I came across something seemingly trivial, but I don't know why this mistake happens.
We have the HOMFLY-polynomial $P(L)\in\mathbb{Z}[l^{\pm1},m^{\pm1}]$ for oriented links $L$, which satisfies:
1) Normalization: $P(unknot)=1$
2) Skein-relation: $lP(L_{+})+l^{-1}P(L{-})=-mP(L_{0})$
for $L_{+,-,0}$ a knot diagram differing in one crossing by over-/under-/no crossing. (Lickorish-Millet-version)

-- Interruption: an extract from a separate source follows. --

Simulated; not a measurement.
{"series": "Exchange of dmap in M(dmap) with H2O, in the gas", "what_changes": "the central atom, M", "about": "These values are gathered from the members' own records, and the series may have further members that aren't given here. A pair of members is compared in the methods that have both. The methods disagree on it if two put it in opposite orders, each by more than any stated margin, and it's otherwise too close to tell if one is within that margin. Signs are counted likewise. A percentage is null where the mean size is within the margin. Agreement between methods doesn't show that they're right.", "quantities": [{"quantity": "the reaction's enthalpy at 298 K, in kJ/mol", "methods_and_checks": ["Single points, in Gaussian bases, on PBE0-D3(BJ) structures, with shared vibrational and spin–orbit terms. CCSD(T) is in a triple-zeta basis, with MP2's correction to quadruple zeta. A member may never have been made. The check that follows covers only the members that are marked as within it. On 30 measured exchange enthalpies (nearly all the mean, per ligand, of replacing all of a centre's halides, methyls or hydrides with HF or water), ωB97M-V is off by a mean of 5 kJ/mol (11%), and passes the marks that were set beforehand."], "members": [{"member": "Li(dmap)", "ωB97M-V": 42.1, "PBE0-D3(BJ)": 47.6, "r²SCAN-D4": 45.3, "ωB97M(2)": 44.1, "CCSD(T)": 47.5}, {"member": "Cu(dmap)", "note": "ωB97M-V's reaction energy is 28 kJ/mol below CCSD(T)'s 72 (both electronic), so the main value is unsure. Its own record has more doubts.", "ωB97M-V": 46.2, "PBE0-D3(BJ)": 44.4, "r²SCAN-D4": 48.9, "ωB97M(2)": 59.5, "CCSD(T)": 74.3}, {"member": "Ag(dmap)", "ωB97M-V": 36.6, "PBE0-D3(BJ)": 35.0, "r²SCAN-D4": 39.4, "ωB97M(2)": 41.0, "CCSD(T)": 45.9}, {"member": "Ga(dmap)", "ωB97M-V": 28.3, "PBE0-D3(BJ)": 31.5, "r²SCAN-D4": 34.9, "ωB97M(2)": 32.0, "CCSD(T)": 34.8}, {"member": "In(dmap)", "ωB97M-V": 34.1, "PBE0-D3(BJ)": 35.0, "r²SCAN-D4": 38.6, "ωB97M(2)": 37.4, "CCSD(T)": 39.8}], "agreement": {"margin": 4.0, "all methods": {"on_each_member's_sign": {"agree": 5, "disagree": 0}, "on_each_pair's_order": {"agree": 5, "disagree": 0, "too_close_to_tell": 5}}, "PBE0-D3(BJ) against ωB97M-V": {"on_each_member's_sign": {"agree": 5, "disagree": 0}, "on_each_pair's_order": {"agree": 6, "disagree": 0, "too_close_to_tell": 4}, "mean_difference": 1.24, "mean_absolute_difference_as_percent_of_the_mean_size": 6.9, "mean_absolute_difference_in_changes_between_members_as_percent_of_their_mean_size": 44.3}, "r²SCAN-D4 against ωB97M-V": {"on_each_member's_sign": {"agree": 5, "disagree": 0}, "on_each_pair's_order": {"agree": 7, "disagree": 0, "too_close_to_tell": 3}, "mean_difference": 3.96, "mean_absolute_difference_as_percent_of_the_mean_size": 10.6, "mean_absolute_difference_in_changes_between_members_as_percent_of_their_mean_size": 21.7}, "ωB97M(2) against ωB97M-V": {"on_each_member's_sign": {"agree": 5, "disagree": 0}, "on_each_pair's_order": {"agree": 8, "disagree": 0, "too_close_to_tell": 2}, "mean_difference": 5.34, "mean_absolute_difference_as_percent_of_the_mean_size": 14.3, "mean_absolute_difference_in_changes_between_members_as_percent_of_their_mean_size": 54.1}, "CCSD(T) against ωB97M-V": {"on_each_member's_sign": {"agree": 5, "disagree": 0}, "on_each_pair's_order": {"agree": 8, "disagree": 0, "too_close_to_tell": 2}, "mean_difference": 11.0, "mean_absolute_difference_as_percent_of_the_mean_size": 29.4, "mean_absolute_difference_in_changes_between_members_as_percent_of_their_mean_size": 111.9}}}, {"quantity": "the saddle point's enthalpy over the separate reactants at 298 K, in kJ/mol", "methods_and_checks": ["Single points, in Gaussian bases, on PBE0-D3(BJ) structures, with shared vibrational and spin–orbit terms. CCSD(T) is in a triple-zeta basis, with MP2's correction to quadruple zeta. A member may never have been made. The check that follows covers only the members that are marked as within it. A check on 9 measured activation energies (of β-hydride elimination from alkyls of B, Al and Ga, and of the decay of SiH4, Si2H6 and GeH4) missed its marks, as only 5 gave a saddle in PBE0. With ωB97M-V added for such saddles, 9 of the same cases give one, and ωB97M-V is off by a mean of 10 kJ/mol (6.3%), and most on Si2H6, whose saddle lies under its products. Its changes between like molecules are 83% off, and too few are clear for a verdict. Any complex of the two reactants isn't calculated here. Where a Lewis acid meets a base such as NH3 or H2O, the barrier from their complex can be higher by 100 kJ/mol or more."], "members": [{"member": "Li(dmap)", "note": "The saddle lies below the separate reactants, which first bind to each other. In enthalpy the saddle lies below the separate products, so parting those takes more than this barrier.", "ωB97M-V": -85.2, "PBE0-D3(BJ)": -91.5, "r²SCAN-D4": -94.4, "ωB97M(2)": -83.9, "CCSD(T)": -84.8}, {"member": "Cu(dmap)", "note": "The saddle lies below the separate reactants, which first bind to each other. In enthalpy the saddle lies below the separate products, so parting those takes more than this barrier. ωB97M-V's reaction energy is 28 kJ/mol below CCSD(T)'s 72 (both electronic), so the main value is unsure. Its own record has more doubts.", "ωB97M-V": -71.0, "PBE0-D3(BJ)": -73.9, "r²SCAN-D4": -87.1, "ωB97M(2)": -78.9, "CCSD(T)": -79.0}, {"member": "Ag(dmap)", "note": "The saddle lies below the separate reactants, which first bind to each other. In enthalpy the saddle lies below the separate products, so parting those takes more than this barrier.", "ωB97M-V": -63.6, "PBE0-D3(BJ)": -64.3, "r²SCAN-D4": -70.2, "ωB97M(2)": -62.8, "CCSD(T)": -61.9}, {"member": "Ga(dmap)", "note": "The saddle lies below the separate reactants, which first bind to each other. In enthalpy the saddle lies below the separate products, so parting those takes more than this barrier.", "ωB97M-V": -15.1, "PBE0-D3(BJ)": -19.0, "r²SCAN-D4": -26.9, "ωB97M(2)": -11.9, "CCSD(T)": -10.4}, {"member": "In(dmap)", "note": "The saddle lies below the separate reactants, which first bind to each other. In enthalpy the saddle lies below the separate products, so parting those takes more than this barrier.", "ωB97M-V": -38.6, "PBE0-D3(BJ)": -40.6, "r²SCAN-D4": -49.8, "ωB97M(2)": -35.8, "CCSD(T)": -35.3}], "agreement": {"margin": 4.0, "all methods": {"on_each_member's_sign": {"agree": 5, "disagree": 0}, "on_each_pair's_order": {"agree": 10, "disagree": 0}}, "PBE0-D3(BJ) against ωB97M-V": {"on_each_member's_sign": {"agree": 5, "disagree": 0}, "on_each_pair's_order": {"agree": 10, "disagree": 0}, "mean_difference": -3.16, "mean_absolute_difference_as_percent_of_the_mean_size": 5.8, "mean_absolute_difference_in_changes_between_members_as_percent_of_their_mean_size": 7.6}, "r²SCAN-D4 against ωB97M-V": {"on_each_member's_sign": {"agree": 5, "disagree": 0}, "on_each_pair's_order": {"agree": 10, "disagree": 0}, "mean_difference": -11.0, "mean_absolute_difference_as_percent_of_the_mean_size": 20.1, "mean_absolute_difference_in_changes_between_members_as_percent_of_their_mean_size": 12.5}, "ωB97M(2) against ωB97M-V": {"on_each_member's_sign": {"agree": 5, "disagree": 0}, "on_each_pair's_order": {"agree": 10, "disagree": 0}, "mean_difference": 0.04, "mean_absolute_difference_as_percent_of_the_mean_size": 5.9, "mean_absolute_difference_in_changes_between_members_as_percent_of_their_mean_size": 14.0}, "CCSD(T) against ωB97M-V": {"on_each_member's_sign": {"agree": 5, "disagree": 0}, "on_each_pair's_order": {"agree": 10, "disagree": 0}, "mean_difference": 0.42, "mean_absolute_difference_as_percent_of_the_mean_size": 6.6, "mean_absolute_difference_in_changes_between_members_as_percent_of_their_mean_size": 16.4}}}]}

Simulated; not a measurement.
{"formula": "Cu2NiMn3(PO4)6", "space_group": "P1", "property": "magnetic ground state among collinear orders", "method": {"name": "r²SCAN+U (U = 3 eV on Cu, 2.4 eV on Ni and 1.7 eV on Mn)", "program": "dft", "known_error": "On oxides and halides with a U in our tests, it told rightly whether a magnet has a net moment or is an antiferromagnet in 158 of 184, missed measured ordered moments by 0.3 μB on average, and gave an order to 10 of 11 that really have none. Its competing phases and elements may have used any of our builds. Put on one zero, their energies agreed within 0.13 meV per atom in nine of ten, but about one magnetic run in fifty ended in another state."}, "notes": ["The moments are spins alone, and a site's is that within a sphere whose radius is about 0.4 of its atom's shortest bond.", "A label such as Cu1 counts that element's sites, in the structure's order.", "In our tests on ten oxides and oxychlorides of divalent Cu, the gap in r²SCAN with a U missed measured ones by 0.4 eV on average, and was from 1.0 too narrow to 0.4 too wide.", "Where Cu is beyond divalent, the gap and the moments can be false: r²SCAN with a U gave both to LaCuO₃, whose films are paramagnetic metals (Wang et al., arXiv:2504.07369, 2025).", "With a U, an order of the d orbitals can distort a crystal far more than it really does."], "caution": "Some of these results are doubtful; see the notes after them.", "values": {"magnetic_order": "antiferromagnetic", "kind_of_order_is_decided_in_this_method": false, "net_moment_μB_per_formula_unit": 0.0, "site_moments_μB": {"Cu1": [0.79, -0.79], "Cu2": [0.78, -0.78], "Ni": [1.72, -1.72], "Mn2": [2.52, -2.52], "Mn1": [2.48, -2.48], "Mn3": [2.57, -2.57], "O12": [0.03, -0.03], "O6": [0.04, -0.04], "O15": [0.05, -0.05], "O11": [0.03, -0.03], "O4": [0.06, -0.06], "O23": [0.04, -0.04], "O7": [0.04, -0.04]}, "list_of_orders": [{"order": "spins opposed in none of the Cu1–Ni pairs at 2.78 Å, none of the Cu1–Mn3 pairs at 2.89 Å, all of the Mn1–Mn3 pairs at 4.39 Å, none of the Cu2–Mn3 pairs at 4.81 Å and none of the Cu2–Ni pairs at 4.83 Å", "energy_meV_per_magnetic_atom": -2.1}, {"order": "the ground state's order (spins opposed in none of the Cu1–Ni pairs at 2.78 Å, none of the Cu1–Mn3 pairs at 2.89 Å, all of the Mn1–Mn3 pairs at 4.39 Å, all of the Cu2–Mn3 pairs at 4.81 Å and all of the Cu2–Ni pairs at 4.83 Å)", "energy_meV_per_magnetic_atom": -2.0}, {"order": "spins opposed in none of the Cu1–Ni pairs at 2.78 Å, all of the Cu1–Mn3 pairs at 2.89 Å, all of the Mn1–Mn3 pairs at 4.39 Å, none of the Cu2–Mn3 pairs at 4.81 Å and none of the Cu2–Ni pairs at 4.83 Å", "energy_meV_per_magnetic_atom": -1.7}, {"order": "spins opposed in all of the Cu1–Ni pairs at 2.78 Å, none of the Cu1–Mn3 pairs at 2.89 Å, all of the Mn1–Mn3 pairs at 4.39 Å, none of the Cu2–Mn3 pairs at 4.81 Å and all of the Cu2–Ni pairs at 4.83 Å", "energy_meV_per_magnetic_atom": -1.5}, {"order": "parallel spins", "energy_meV_per_magnetic_atom": 0}, {"order": "Cu opposed to Ni and Mn (spins opposed in all of the Cu1–Ni pairs at 2.78 Å, all of the Cu1–Mn3 pairs at 2.89 Å, none of the Mn1–Mn3 pairs at 4.39 Å, all of the Cu2–Mn3 pairs at 4.81 Å and all of the Cu2–Ni pairs at 4.83 Å)", "energy_meV_per_magnetic_atom": 1.2}]}, "structure": {"cell": {"a": 8.169, "b": 8.369, "c": 8.384, "alpha": 91.27, "beta": 119.14, "gamma": 119.14}, "sites": [["Cu", "1a", 0, 0, 0], ["Cu", "1a", 0.008, 0.5102, 0.5077], ["Ni", "1a", 0.2783, 0.1417, 0.8663], ["Mn", "1a", 0.2835, 0.6421, 0.3607], ["Mn", "1a", 0.7147, 0.3539, 0.6449], ["Mn", "1a", 0.7148, 0.8542, 0.1423], ["P", "1a", 0.2037, 0.7466, 0.9695], ["P", "1a", 0.2035, 0.9575, 0.4607], ["P", "1a", 0.4833, 0.5328, 0.7533], ["P", "1a", 0.5136, 0.4696, 0.2612], ["P", "1a", 0.7808, 0.0346, 0.5413], ["P", "1a", 0.7926, 0.2447, 0.0398], ["O", "1a", 0.0186, 0.5849, 0.7656], ["O", "1a", 0.0257, 0.952, 0.2628], ["O", "1a", 0.1475, 0.7467, 0.4121], ["O", "1a", 0.1748, 0.913, 0.9747], ["O", "1a", 0.177, 0.6578, 0.118], ["O", "1a", 0.181, 0.9787, 0.6231], ["O", "1a", 0.3121, 0.2782, 0.1004], ["O", "1a", 0.3188, 0.5787, 0.5932], ["O", "1a", 0.3368, 0.3776, 0.797], ["O", "1a", 0.4262, 0.1227, 0.4917], ["O", "1a", 0.4274, 0.808, 0.9963], ["O", "1a", 0.4403, 0.5443, 0.3624], ["O", "1a", 0.5408, 0.8902, 0.4878], ["O", "1a", 0.5865, 0.2019, 0.0253], ["O", "1a", 0.6088, 0.4895, 0.6906], ["O", "1a", 0.644, 0.625, 0.1973], ["O", "1a", 0.6818, 0.729, 0.9251], ["O", "1a", 0.6995, 0.4444, 0.4219], ["O", "1a", 0.8043, 0.9996, 0.3759], ["O", "1a", 0.8112, 0.2997, 0.8729], ["O", "1a", 0.8128, 0.0666, 0.0386], ["O", "1a", 0.8299, 0.2428, 0.5659], ["O", "1a", 0.9428, 0.0322, 0.7329], ["O", "1a", 0.9993, 0.4, 0.2441]], "relaxed_in": "r²SCAN+U (U = 3 eV on Cu, 2.4 eV on Ni and 1.7 eV on Mn)", "starting_structure": "a calculated one from the Materials Project"}, "ground_state": {"method": "r²SCAN+U", "program": "dft", "energy_above_hull_meV_per_atom": 64}, "notes_on_the_results": {"notes": ["By their coarse meshes of k-points, the list's energies can be several meV off.", "The crystal's relaxation began in space group R3 with 36 atoms in the primitive cell, and didn't keep that symmetry.", "The magnetic order is undecided, since the lowest states are too close to rank with confidence. One of them has a net moment of 3.0 μB per formula unit, and the values are for another. Spins are parallel out to 2.91 Å, and opposed in all of the Mn1–Mn3 pairs at 4.39 Å and in none of the Mn2–Ni pairs at 4.44 Å.", "This is the lowest state found from 72 collinear starts. The list's distances and energies, per Cu or Ni or Mn atom, are from rougher runs with fewer k-points, on the structure relaxed from parallel spins. With the full k-points, and relaxed only where that promised a gain, this state lies 2.0 meV per Cu or Ni or Mn atom below parallel spins. Relaxing this order promised next to no gain, so its structure is the one to which the parallel start relaxed. In the rougher runs, an opposed order at −2.0 meV per Cu or Ni or Mn atom has a gap in r²SCAN+U that is 0.21 eV wider than parallel spins'. The list leaves out further states, from −1.4 up.", "The electrons with a U may settle in several states, and this is the lowest that a search found in this cell. The orbitals with a U have less symmetry than the starting structure, and the atoms were free to follow. A run that starts from free atoms' orbitals, with high parallel spins, ends instead in a metal. That lies 24 meV per atom above the lowest state that a search of the orbitals finds, with both on a starting guess that a learned potential had relaxed and DFT hadn't."]}}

On the other hand, we have the Jones-polynomial $V(L)\in\Bbb{Z}[t^{\pm1/2}]$ with similar properties:
1) Normalization: $V(unknot)=1$
2) Skein-relation: $t^{-1}V(L_{+})-tV(L{-})=(t^{1/2}-t^{-1/2})V(L_{0})$
Now, as the HOMFLY-polynomial is a generalization of the Jones-polynomial, we can (according to my class and Wikipedia) do the following substitution:
$$V(t)=P(l=t^{-1},m=t^{-1/2}-t^{1/2})$$
When I try to substitute this directly in the HOMFLY Skein-relation, I end up with the wrong sign in front of the $tV(L_{-})$ in the JONES Skein-relation.
Can anybody tell me, whether I have done a stupid Algebra mistake, or have overlooked something that flips the sign during the substitution?
Much obliged
Nik